Identifying synonyms using semantic similarity measurement

Semantic similarity methods have been applied in Natural Language Processing (NLP), Artificial Intelligence, Cognition Science, and Psychology. These similarity measuring methods can be categorized into two main types: knowledge-based and corpus-based methods.

Before 2013, the most common semantic similarity methods were knowledge-based, such as WordNet (Miller 1995), a well-known human-curated lexical database. The static and pre-built structures are stored in the lexical databased found in WordNet, semantic similarity can be measured through path-based, information content-based, feature-based, and hybrid measures (Meng et al. 2013). WordNet builds upon the relatedness among words, including synonyms, hyponyms, meronyms, hypernyms, and holonyms. It provides a general language ontology enabling high accuracy similarity test results. There is a limitation however, because the knowledge base is pre-built and static, thus many newly emerging words appearing in the information explosion over the internet do not included in the knowledge base.

Corpus-based methods address this situation by modeling semantic meanings from the existing corpus. For example, Latent Semantic Analysis (LSA) and Pointwise Mutual Information (PMI) are classical similarity measures derived from the existing corpora (Mihalcea et al. 2006); however, the computation load is often high. The Word2Vec model is also based on a corpus but extends the n-gram linguistic model (Mikolov et al. 2013b), which can help decide the semantic distance between two words without supervised information. Word2Vec is also an extension of the work regarding the neural-probability language model (NLM) developed by (Huang et al. 2012), but has higher efficiency when computing the word vectors. Word2Vec models semantic meaning based on the relations between words and the surrounding context word collection. The Continuous Bag of Words (CBOW) and Skip-gram models (Mikolov et al. 2013a) are supported in the Word2Vec model. More specifically, the CBOW model predicts target words using previous and the subsequent context words. The Skip-gram model predicts the words surrounding a target word. With these model implementations, Word2Vec exhibits highly efficiency in semantic similarity testing with relatively high accuracy. Although when comparing Word2Vec with the knowledge-based similarity measurements, the accuracy of Word2Vec based results is slightly lower, nevertheless it has higher recall. Because of these characteristics, Word2Vec has been widely adopted in many similarity measure related studies (Handler 2014).

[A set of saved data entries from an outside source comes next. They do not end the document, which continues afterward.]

[r²SCAN+rVV10] Y3Ag3Sb4 (space group No. 220): theoretical band gap = 0.72 eV
[r2SCAN] Pb2CdS3 (space group P-3m1): theoretical band gap = 1.05 eV
[HSE06] cinnabar (mercury sulfide): theoretical band gap = 2.52 eV [experimental value: band gap = 2.1 eV (cinnabar (alpha), direct)]
[an optimally tuned hybrid] Sc2Si4O11 (space group No. 15): theoretical band gap = 8.50 eV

Formula & Space group & System & Method & Result & experiment \\
\hline
GaB3P4 & P-43m, cubic & V_P^{0}, 32-site supercell & PBEsol0 & theoretical largest energy gap near the Fermi level 0.385 eV; theoretical ε(lowest unoccupied) − ε(highest occupied) 0.000 eV; total magnetic moment per cell 1 μ_B; largest atomic spin magnetic moment 0.118 μ_B & - \\
(001)-oriented ε-CoSi surface & - & 8.8 Å thick layer & DFT-PBEsol & WF 4.59 eV & CoSi (P213): work function 4.87 eV (polycrystal) \\
AuAlTe2 & R3m, rhombohedral & - & SevenNet-0 (machine-learned potential) & lowest Γ-point phonon frequency excluding acoustic modes (imaginary reported as negative) 33.89 cm^-1 & - \\
(100)-oriented W2Ni surface & I4/mmm, tetragonal & 8.0 Å thick layer & RPBE & WF 4.01 eV & - \\
(110)-oriented ZnTe surface & - & 13.1 Å thick layer & SevenNet-l3i5 (machine-learned potential) & specific surface energy 0.22 J/m2 & surface energy 0.56 J/m² ((110) face, fracture energy, fracture experiments) \\
Zr10Al6O & P-31m, trigonal & V_Zr^{0} (site 3 of 3), 34-site supercell & DFT-PBEsol & N(E) within ~0.4 eV of EF 0.908 states/eV per atom & - \\
GeSi3 & Pmn21, orthorhombic & with +1.5% equibiaxial strain applied parallel to (001) & hybrid DFT (HSE06) & theoretical largest energy gap near the Fermi level 0.910 eV; theoretical ε(lowest unoccupied) − ε(highest occupied) 0.910 eV & - \\
(111)-oriented L12 Fe3Ge surface & - & 8.4 Å thick layer & DFT (LDA) & magnetic moment 1.75 μB/atom & - \\
FeCo2 & - & (001) film, about 8 Å thick ({0001} on the underlying hexagonal axes) & DFT-PBEsol & lattice constant a 2.444 Å; length of lattice vector b 12.88 Å; average distance from each atom to its closest neighbor 2.404 Å; thickness between the outermost atoms 6.309 Å & - \\
sinoite (Si2N2O) & - & (010) face, 8.2 Å thick layer & DFT-PBEsol & ionization potential 6.33 eV & - \\
CdZnSeTe & Cm, monoclinic & Zn_Cd^{0}, biaxially strained by +2.25% in the (11-20) plane (ordered-cell indices), supercell of 32 atoms & PBE0@PBE & theoretical largest energy gap near the Fermi level 1.758 eV; theoretical ε(lowest unoccupied) − ε(highest occupied) 1.758 eV & - \\
(110)-oriented HP3-SiS2 surface & - & 7.6 Å thick layer & DFT-PBEsol & ionization potential 6.70 eV & - \\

All these similarity measure methods have been studied and applied in various applications, but the synonym problem in the keyword analysis field has only a limited set of solutions. For example, Wang dealt with the synonym problems in a co-word analysis by using a thesaurus to merge keywords with similar meanings (Wang et al. 2012). Feng improved co-word analysis results by applying the ontological concept mapping (Feng et al. 2017). The methods using a thesaurus and ontological concept mapping are knowledge-based methods; the accuracy of synonym identification can be assured, but some details like newly emerging terms or low-frequency keywords, and very common in research articles, might be missed. Because knowledge based similarity computation is based on expertise knowledge and historical records, these approaches cannot deal with synonym problems among low-frequency keywords. Therefore, we choose this Word2Vec model, a corpus-based method, to dynamically model the semantic meanings behind the low-frequency keywords, lessening the impact of synonym problems.

Data and materials

We collected our experimental data from the well-known scientific database: the core collections of Web of Science (WOS). Because the background of our team in geographic information science, we choose the most familiar field of natural hazards as the background. Natural hazards can have enormous impact on the living conditions and economic development of countries and districts. Research on or related to this topic can be conducted from many different vantage points including urban planning, government policy, or the economic development planning. Therefore, many research goals are clustered in this area for solving problems and supporting decision-making. Geographic natural hazards are related to geological structures, and vegetation coverage. Many natural hazards however, are not so closely related to geography, such as climate change, greenhouse effects, and extreme weather. So it is meaningful to filter the background information from current domain corpus to identify ways in which geographic related nature-hazard research is different from general research on natural hazards.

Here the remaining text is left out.